» Exercise: Find the line containing "(dilute implanted 133Xe" in the entries below. Restate it and each line after it, word for word, up to and including the line containing "(dilute implanted Xe".

[Dataset entries]

·····

[experimental] YRh3B (Pm-3m, polycrystal, load 2.94 N): Vickers hardness = 7.7 GPa
[experimental] Mo3Si (Pm-3n, polycrystal, load 4.9 N): Vickers hardness = 13 GPa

| Crystal | Forbidden gap (eV) |
|---|---|
| TiOF2 | 2.97 |
| RbF | 10.3 |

Experimental results

formula, source, hyperfine field [kOe]
"Sr2Fe1.04Ru0.96O6 (Pnma, polycrystal, Fe4+ minor subspectrum, wide distribution, for Fe, 4.2 K)", experimental, 314
"Fe2MnSi (A,C site, first of two resolved fields, for Fe, 77 K)", experimental, 70
"CuCr2Te4 (Fd-3m, spinel, extrapolated to 0 K, for Cu, 0 K)", experimental, 39.9
"Ni (at 61Ni, for Ni, 4.2 K)", experimental, 77
"Fe3O4 (higher-field of two non-identical sites, for Fe)", experimental, 507
"FeCl3(H2O)6 (magnetically ordered state, not saturated (ordering at 1.46 K), for Fe, 1.16 K)", experimental, 396
"Sr2Fe1.04Ru0.96O6 (Pnma, polycrystal, dilute Sn probe, average of very wide distribution, for Sn, 4.2 K)", experimental, 115
"NiFe0.5Cr1.5O4 (polycrystal, spinel, octahedral B site, average field, annealed at 600 C, for Ni)", experimental, 49
"Fe (dilute implanted 133Xe impurity, substitutional site with no vacancy, for Cs)", experimental, 276
"Fe (at dilute Os impurity in iron host, for Os)", experimental, 1130
"Fe80Co20 (bcc, crystalline phase in crystallized Metglas 2605 CO, about 20% Co, for Fe, 4.2 K)", experimental, 371
"Fe (dilute implanted Xe impurity, low-field site, radiation-damaged, for Xe, 4.2 K)", experimental, 300
"Sm0.9Zr0.1Fe10Si2 (I4/mmm, ThMn12 type, average over Fe sites, nominal composition, for Fe, 298 K)", experimental, 246
"Ni0.9941Co0.0059 (powder, for Co, 298 K)", experimental, 111
"Fe2O3 (R-3c, powder, hematite, for Fe, 298 K)", experimental, 517
"GdCl (for Gd, 4.2 K)", experimental, 211
"Fe2O3 (powder, product of iron oxalate decomposed at 500 °C, for Fe)", experimental, 490
"Fe3O4 (magnetite, sextet with isomer shift 0.31 mm/s; mineral in coal, for Fe, 298 K)", experimental, 495
"Fe3C (film, for Fe, 298 K)", experimental, 210
"FeOOH (akaganeite (β), third of three subspectra, for Fe, 4 K)", experimental, 473
"Fe2B (phase in crystallised Fe72Ni4Mo6B16Si2 glass, for Fe, 298 K)", experimental, 235
"CoAl0.1Fe1.9O4 (Fd-3m, spinel, tetrahedral A site, for Fe, 4.2 K)", experimental, 513
"Mn2Sb (for Sb, 0 K)", experimental, 253
"Fe3(PO4)2(H2O)8 (vivianite, Fe(2) site, for Fe, 5 K)", experimental, 135
"Mn1.98Fe0.02Sb (same for all x <= 0.02, below spin-flop transition, for Fe, 80 K)", experimental, 49.6
"Gd2Ni17 (second of two components, for Gd, 4.2 K)", experimental, 115
"HgCr2Se4 (Fd-3m, polycrystal, spinel, isotropic part, for Cr, 4.2 K)", experimental, 197.4
"Ni (at impurity nucleus in host metal, for Co, 295 K)", experimental, 110.5
"Fe0.95C0.05 (martensite, Fe nearest neighbour to octahedral C, for Fe)", experimental, 269
"Fe (natural iron, calibration standard, for Fe)", experimental, 333
"Fe3C (cementite, for Fe, 298 K)", experimental, 208
"BiFeO3 (ceramic, rhombohedral, sextet 2, spin-modulated structure, for Fe, 298 K)", experimental, 491.53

·····

» Response area:
"Fe (dilute implanted 133Xe impurity, substitutional site with no vacancy, for Cs)", experimental, 276
"Fe (at dilute Os impurity in iron host, for Os)", experimental, 1130
"Fe80Co20 (bcc, crystalline phase in crystallized Metglas 2605 CO, about 20% Co, for Fe, 4.2 K)", experimental, 371
"Fe (dilute implanted Xe impurity, low-field site, radiation-damaged, for Xe, 4.2 K)", experimental, 300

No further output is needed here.